[Exercise instructions] Write out the lines starting at the one that holds "Ta 2.053 0 11.75" and ending with the final line of the data, exactly and with no others.

^^^^^^^^

Relaxed structures from a DFT study of the aqueous cleavage of the Ga-P bond of Ga(OH)2(H2O)-PH2 (a cluster model of GaP) by acetic acid; 3 further explicit waters

They can include metastable forms and fragments. Learned potentials proposed many of the starting structures.

The reactants' complex (2 C, 1 Ga, 16 H, 8 O and 1 P atoms, singlet), relaxed in B3LYP-D4 in a continuum of water:
28
pbc="F F F"
O -2.904 -0.431 0.027
Ga -1.261 -1.268 -0.14
O -0.177 -0.656 1.366
O -0.389 -0.212 -1.517
P -1.036 -3.544 -0.557
O 2.3 -0.819 0.821
C 2.803 -0.687 -0.335
C 4.31 -0.781 -0.462
O 2.133 -0.453 -1.385
O -0.694 1.791 2.229
O -2.772 2.153 0.522
O -0.98 2.358 -1.507
H -3.565 -0.988 0.465
H -0.363 0.28 1.686
H 0.64 -0.292 -1.432
H -0.619 0.769 -1.525
H 0.326 -3.559 -0.145
H -1.537 -3.916 0.722
H 0.828 -0.703 1.122
H 4.606 -1.109 -1.468
H 4.731 0.225 -0.293
H 4.729 -1.454 0.299
H -1.467 2.059 1.672
H 0.021 2.397 1.979
H -2.956 1.18 0.373
H -3.625 2.591 0.655
H -1.697 2.428 -0.828
H -1.387 2.64 -2.341

The products' complex (2 C, 1 Ga, 16 H, 8 O and 1 P atoms, singlet), relaxed in B3LYP-D4 in a continuum of water:
28
pbc="F F F"
O -1.098 1.656 -1.306
Ga 0.002 0.63 -0.251
O -0.261 0.534 1.568
O -0.48 -1.15 -0.851
P 1.749 -2.995 0.74
O 1.714 2.633 0.069
C 2.388 1.739 -0.464
C 3.846 1.881 -0.791
O 1.838 0.593 -0.772
O -3.65 0.78 -1.469
O -2.509 -0.757 2.318
O -2.917 -1.563 -0.261
H -1.011 2.601 -1.113
H -0.062 1.371 2.014
H -1.464 -1.392 -0.625
H 0.102 -1.84 -0.451
H 2.508 -2.19 1.626
H 2.857 -3.632 0.127
H 1.477 -4.03 1.67
H 4.413 1.097 -0.266
H 3.993 1.723 -1.871
H 4.219 2.871 -0.503
H -2.728 1.153 -1.45
H -3.877 0.707 -2.408
H -1.697 -0.225 2.097
H -3.156 -0.113 2.642
H -3.303 -0.771 -0.715
H -2.893 -1.312 0.698

An intermediate (2 C, 1 Ga, 16 H, 8 O and 1 P atoms, singlet), relaxed in B3LYP-D4 in a continuum of water:
28
pbc="F F F"
O 1.799 -0.784 -0.442
Ga 1.033 0.39 0.933
O 1.28 2.06 0.165
O 0.664 -0.529 -2.773
P 1.831 -0.177 3.043
O -0.851 0.091 0.616
C -1.49 -0.956 1.067
C -2.973 -0.952 0.806
O -0.925 -1.89 1.653
O 1.26 -3.172 0.542
O -0.121 3.368 -1.704
O -1.452 0.974 -2.002
H 1.685 -1.743 -0.163
H 1.772 2.65 0.753
H -0.132 0.04 -2.584
H 1.204 -0.019 -3.397
H 2.501 1.061 3.244
H 0.637 0.241 3.693
H -1.057 1.879 -1.999
H -3.411 0 1.14
H -3.461 -1.796 1.308
H -3.138 -1.026 -0.281
H 1.915 -3.42 1.214
H 0.443 2.922 -1.014
H 0.483 3.567 -2.435
H 1.385 -0.684 -1.364
H 0.505 -2.791 1.047
H -1.384 0.695 -1.065

An intermediate (2 C, 1 Ga, 16 H, 8 O and 1 P atoms, singlet), relaxed in B3LYP-D4 in a continuum of water:
28
pbc="F F F"
O -0.056 0.037 -2.123
Ga -0.246 0.709 -0.399
O -0.155 -0.538 1.111
O -0.847 2.403 0.082
P -2.79 0.079 -0.617
O 1.699 1.169 -0.21
C 2.586 0.725 0.611
C 3.976 1.284 0.445
O 2.341 -0.12 1.504
O -1.669 1.823 2.66
O -0.83 -2.963 0.44
O -0.617 -2.593 -2.227
H 0.856 0.151 -2.433
H -0.417 -1.494 0.891
H 0.818 -0.521 1.403
H -1.751 -3.149 0.679
H -3.505 0.804 -1.593
H -3.165 -1.232 -0.97
H -1.414 2.125 1.755
H 4.666 0.864 1.187
H 3.942 2.38 0.543
H 4.338 1.058 -0.571
H -3.631 0.284 0.496
H -0.099 3.015 0.166
H -1.341 0.91 2.681
H -0.821 -2.898 -0.553
H -1.443 -2.697 -2.723
H -0.427 -1.614 -2.235

An intermediate (2 C, 1 Ga, 16 H, 8 O and 1 P atoms, singlet), relaxed in B3LYP-D4 in a continuum of water:
28
pbc="F F F"
O -0.815 -0.075 -1.583
Ga -1.158 0.41 0.17
O 0.071 -0.17 1.44
O -2.882 -0.193 0.49
P -1.023 2.817 0.389
O 1.491 1.625 -0.801
C 2.478 1.387 -0.102
C 3.85 1.919 -0.406
O 2.416 0.645 0.983
O -2.538 -2.921 0.262
O -0.264 -2.901 1.782
O -1.212 -2.667 -2.166
H 0.066 0.258 -1.817
H 0.014 -1.146 1.58
H 1.447 0.293 1.16
H -1.089 -2.988 1.236
H -0.813 3.501 -0.818
H -2.153 3.456 0.926
H -2.764 -1.966 0.388
H 4.191 2.546 0.433
H 3.842 2.507 -1.331
H 4.559 1.081 -0.497
H 0.021 3.264 1.213
H -3.198 0.07 1.367
H -2.135 -2.941 -0.638
H 0.406 -3.412 1.304
H -1.044 -1.698 -2.005
H -1.765 -2.701 -2.96

A reactant or product on its own (1 Ga, 6 H, 3 O and 1 P atoms, singlet), relaxed in B3LYP-D4 in a continuum of water:
11
pbc="F F F"
O -1.151 -0.376 1.801
Ga -0.416 0.372 0.276
O -0.012 2.095 0.812
O 1.518 -0.405 0.326
P -1.247 -0.12 -1.848
H -1.547 -1.241 1.62
H 0.282 2.644 0.07
H 1.588 -1.322 0.006
H 1.93 -0.399 1.209
H -0.044 0.25 -2.509
H -0.902 -1.498 -1.764

A reactant or product on its own (3 H and 1 P atoms, singlet), relaxed in B3LYP-D4 in a continuum of water:
4
pbc="F F F"
P -0.344 -0.447 -0.029
H -0.776 0.859 -0.383
H 0.26 -0.038 1.191
H 0.86 -0.374 -0.779

Relaxed structures: HfTa4Nb5

Films of HfTa4Nb5 were cut with (110) or (101) faces. Each has the bulk's composition, and bare surfaces. Indices refer to the conventional cell of the ordered crystal (P4/mmm). On the cubic axes of the simpler crystal in which Hf and Ta aren't told apart, (110) is of the type {110} and (101) is of the type {510}. The in-plane lattice was held at the bulk's, and all atoms relaxed.

HfTa4Nb5 (P4/mmm), relaxed in PBEsol:
{"group": "P4/mmm", "cell": {"a": 3.287, "c": 16.614}, "sites": [["Hf", "1a", 0, 0, 0], ["Nb", "1d", 0.5, 0.5, 0.5], ["Nb", "2h", 0.5, 0.5, 0.1102], ["Nb", "2h", 0.5, 0.5, 0.3029], ["Ta", "2g", 0, 0, 0.2042], ["Ta", "2g", 0, 0, 0.4027]]}

The (110) surface of HfTa4Nb5 (P4/mmm), 9.3 Å film, relaxed in r2SCAN:
40
Lattice="16.7168 0 0 0 4.6978 0 0 0 19.9732" pbc="T T F"
Nb 8.358 0 6.542
Hf 0 2.349 6.462
Nb 1.907 0 6.579
Nb 5.065 0 6.569
Nb 11.652 0 6.569
Nb 14.81 0 6.579
Ta 3.445 2.349 6.599
Ta 6.737 2.349 6.64
Ta 9.98 2.349 6.64
Ta 13.272 2.349 6.599
Nb 1.787 2.349 8.74
Nb 14.929 2.349 8.74
Hf 0 0 8.753
Ta 3.395 0 8.84
Ta 6.722 0 8.813
Ta 9.995 0 8.813
Ta 13.321 0 8.84
Nb 5.059 2.349 8.823
Nb 8.358 2.349 8.833
Nb 11.658 2.349 8.823
Nb 5.059 0 11.15
Nb 8.358 0 11.14
Nb 11.658 0 11.15
Ta 3.395 2.349 11.133
Ta 13.321 2.349 11.133
Nb 1.787 0 11.234
Nb 14.929 0 11.234
Hf 0 2.349 11.22
Ta 6.722 2.349 11.16
Ta 9.995 2.349 11.16
Ta 6.737 0 13.334
Ta 9.98 0 13.334
Ta 3.445 0 13.375
Ta 13.272 0 13.375
Nb 1.907 2.349 13.395
Nb 5.065 2.349 13.404
Nb 8.358 2.349 13.431
Nb 11.652 2.349 13.404
Nb 14.81 2.349 13.395
Hf 0 0 13.511

The (110) surface of HfTa4Nb5 (P4/mmm), 9.3 Å film, relaxed in PBEsol:
40
Lattice="16.6141 0 0 0 4.6486 0 0 0 19.9732" pbc="T T F"
Hf 0 2.324 6.484
Nb 1.876 0 6.612
Nb 5.039 0 6.595
Nb 8.307 0 6.571
Nb 11.575 0 6.595
Nb 14.738 0 6.612
Ta 3.415 2.324 6.624
Ta 13.199 2.324 6.624
Ta 6.69 2.324 6.651
Ta 9.924 2.324 6.651
Hf 0 0 8.776
Ta 3.376 0 8.843
Ta 6.68 0 8.823
Ta 9.934 0 8.823
Ta 13.238 0 8.843
Nb 1.766 2.324 8.761
Nb 5.026 2.324 8.831
Nb 8.307 2.324 8.835
Nb 11.588 2.324 8.831
Nb 14.848 2.324 8.761
Nb 5.026 0 11.142
Nb 8.307 0 11.138
Nb 11.588 0 11.142
Ta 3.376 2.324 11.13
Ta 13.238 2.324 11.13
Nb 1.766 0 11.212
Nb 14.848 0 11.212
Hf 0 2.324 11.197
Ta 6.68 2.324 11.151
Ta 9.934 2.324 11.151
Ta 3.415 0 13.35
Ta 6.69 0 13.322
Ta 9.924 0 13.322
Ta 13.199 0 13.35
Nb 1.876 2.324 13.361
Nb 5.039 2.324 13.378
Nb 8.307 2.324 13.402
Nb 11.575 2.324 13.378
Nb 14.738 2.324 13.361
Hf 0 0 13.489

The (101) surface of HfTa4Nb5 (P4/mmm), 12.9 Å film, relaxed in r2SCAN:
40
Lattice="17.0437 0 0 0 3.3219 0 0 0 25.271" pbc="T T F"
Ta 9.89 0 6.732
Nb 1.806 1.661 6.702
Ta 13.107 0 7.317
Nb 4.734 1.661 7.272
Hf 16.553 0 7.62
Nb 7.928 1.661 7.698
Nb 11.124 1.661 8.422
Ta 2.782 0 8.518
Nb 14.391 1.661 8.911
Ta 5.992 0 9.053
Ta 9.182 0 9.682
Nb 0.819 1.661 9.677
Ta 12.472 0 10.325
Nb 4.035 1.661 10.413
Hf 15.769 0 10.908
Nb 7.244 1.661 11.011
Nb 10.501 1.661 11.648
Ta 2.053 0 11.75
Nb 13.67 1.661 12.344
Ta 5.315 0 12.363
Ta 8.518 0 12.908
Nb 0.163 1.661 12.927
Ta 11.78 0 13.521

^^^^^^^^

[Your response]
Ta 2.053 0 11.75
Nb 13.67 1.661 12.344
Ta 5.315 0 12.363
Ta 8.518 0 12.908
Nb 0.163 1.661 12.927
Ta 11.78 0 13.521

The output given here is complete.